Flexibility and Higher-order Rigidity of (certain) Geometric Constraint Systems
- Matthias Himmelmann (TU Braunschweig)
Abstract
Geometric constraint systems are used to model a wide range of real-world objects whose movements are limited by natural, geometric constraints. These constraints are typically expressed by polynomial equations and, among other things, describe angles, incidence, distance, tangency, volume, and coplanarity. As a result, the class of admissible geometric objects ranges from polytopes and sphere packings to simplicial complexes and hydraulic platforms.
Deciding whether a geometric constraint system is flexible – that is, whether it admits continuous deformations beyond ambient Euclidean isometries – or rigid is computationally challenging. For that reason, one often relies on weaker but computationally tractable sufficient conditions for rigidity. In regular points, the dimension of the realization space is determined by the kernel of the constraint system’s Jacobian. Comparing this dimension with the dimension of the Lie group of Euclidean isometries yields a simple sufficient condition for rigidity called infinitesimal rigidity. However, this criterion is not necessary.

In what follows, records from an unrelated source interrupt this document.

First-principles data

Ga7AsSe20 (Cm), (100) surface
functional: r²SCAN+rVV10
surface energy γ: 0.2 J/m²

pyrite FeS2(1 0 0) (Pa-3), NM calculation
functional: r²SCAN
VBM depth below vacuum: 5.2 eV

CdCu2GeSe4 (Pmn2_1)
functional: r²SCAN
r2SCAN-calculated ε_inf: 11.01

La3Al4Si6 (P-3m1), (10-15) surface
functional: r²SCAN
WF: 4.0 eV

WScO4 (P-1)
functional: r²SCAN+U
cell volume per atom: 12 Å3/atom

NiThSi(1 1 2) (I4_1md), NM calculation
functional: r²SCAN
surface energy γ: 1.4 J/m²

Ba24Sn7O40C (I-4m2)
functional: HSE06
calculated electronic band gap: 3.1 eV

Sr2ZnAsN (P21/m)
functional: r²SCAN+rVV10
mass density: 4.90 g/cc
energy above the lowest-energy combination of other phases: -60 meV per atom
cohesive energy Ec: 3.70 eV/atom

orthorhombic inverse perovskite Ca3GeO (Pnma)
functional: HSE06
calculated electronic band gap: 0.7 eV
lab value: Ca3GeO (Imma): optical gap 0.8 eV (from a Tauc plot for a direct gap, at room temperature, by diffuse reflectance, on a pressed powder)

Sb4Se3S3 (Pmc2_1), Sb-site Cr (CrSb)
functional: the study of a defect (r²SCAN+rVV10, along one configuration coordinate)
FWHM of the defect emission band at 300 K: 0.37 eV
total Huang-Rhys (HR) factor of the defect centre: 22.8

beta-InSe
functional: r²SCAN
bulk elastic modulus: 19 GPa
lab value: InSe (3-layer polytype, R3m): bulk modulus 35 GPa (ultrasonic measurement)

Al5Co (I4/mcm)
functional: r²SCAN
calculated electronic band gap: 0.0 eV

ZrN (P63/mmc), (10-11) surface
functional: PBEsol
surface energy γ: 2.3 J/m²

Ti3CSb (Cmcm)
functional: r²SCAN
formation enthalpy: -0.8 eV/atom

PdPt2Si(0 2 1) (Cmcm)
functional: r²SCAN
surface energy γ: 1.5 J/m²

CaB2C6 (Fmm2)
functional: HSE06
cell volume per atom: 11 Å3/atom

CoMo2B2 (Immm)
functional: r²SCAN
mass density: 8.93 g/cc
energy above the lowest-energy combination of other phases: -8 meV per atom
cohesive energy Ec: 6.11 eV/atom
N(EF): 0.52 per eV per atom

sinhalite (AlMgBO4), neutral B vacancy (VB), B-rich
functional: r²SCAN+rVV10
defect formation energy: 10.3 eV

PrMnO4 (I41/amd)
functional: HSE06
remark: 4f levels left out
calculated lowest direct bandgap: 3.36 eV

AgHg2InSe4 (I-4)
functional: r²SCAN+rVV10
total magnetic moment per atom: 0.0 μB per atom

Sr2MgUO6 (P21/c)
functional: r²SCAN
total magnetic moment per atom: 0.0 μB per atom

Pt2Te3 (R-3m)
functional: r²SCAN+rVV10
G: 37 GPa
modulus of elasticity: 92 GPa

Au4Pd3La2(0 0 1) (Fmmm)
functional: r²SCAN
WF: 4.3 eV

CoZrSi3 (Cmmm)
functional: r²SCAN
formation enthalpy: -0.6 eV/atom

In this talk, we develop the theory of higher-order rigidity for geometric constraint systems and discuss corresponding algorithmic approaches grounded in real algebraic geometry. By constructing explicit examples of second-order rigid systems – such as the regular dodecahedron – we demonstrate that these conditions are not only theoretically relevant but have concrete applications to the real world. Moreover, we construct a robust numerical algorithm for approximating continuous motions of flexible geometric constraint systems based on the metric projection, which we compute using a combination of Riemannian optimization and homotopy continuation.